Essentially, this can be proved by dividing the integral interval into $(0,1/100)$, $(1/100,10000)$ and $(10000,\infty)$ and bound the integrand $e^{-x}/ \Gamma(x)$ with simpler functions on each part.

For the lower bound we don't really need to get into the details. There are software that can automatically compute guaranteed numeric upper and lower bounds of integrals. This type of methods are called validated numerics. One such software is arblib. You can access it through SageMath.

The following code proves the lower bound.

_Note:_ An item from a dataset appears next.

Simulation summary

compound & symmetry & case & method & remark & longitudinal wave speed cL in a polycrystal [km s⁻¹] & polycrystalline transverse sound velocity [km s⁻¹] & elastic-constant Debye temperature TD [K] & measured \\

low=RBF(CBF.integral(lambda x, _: (e^(-x))/gamma(x), 1/100, 5))
phi=RBF((1+sqrt(5))/2)
low > 1/phi

The output is True.

For the upper bound, we use the following inequalities $$ e^{-x}/\Gamma(x) \le x, \qquad x \in (0,1/100) $$ and $$ e^{-x}/\Gamma(x) \le e^{-x}, \qquad x \in (10000,\infty) $$ So the following code proves the upper bound.

p1=RBF(CBF.integral(lambda x, _: x, 0, 1/100))
p2=RBF(CBF.integral(lambda x, _: (e^(-x))/gamma(x), 1/100,10000))
p3=RBF(integral(e^(-x), x,10000,oo))
up=RBF(1/41*(24+sqrt(2)))
up > p1+p2+p3

The output is again True.

---

If one want an completely analytic proof, for the lower bound one can use the inequality $$ f(x):=e^{-x}/\Gamma(x) \ge f_{1,2,5}(x) $$ where $f_{1,2,5}(x)$ is the Pade approximant of order $(1,2)$ at $x=5$. Since $f_{1,2,5}(x)$ is a rational function, one can do integrate it on $(1/100,5)$ exactly and get an analytic lower bound.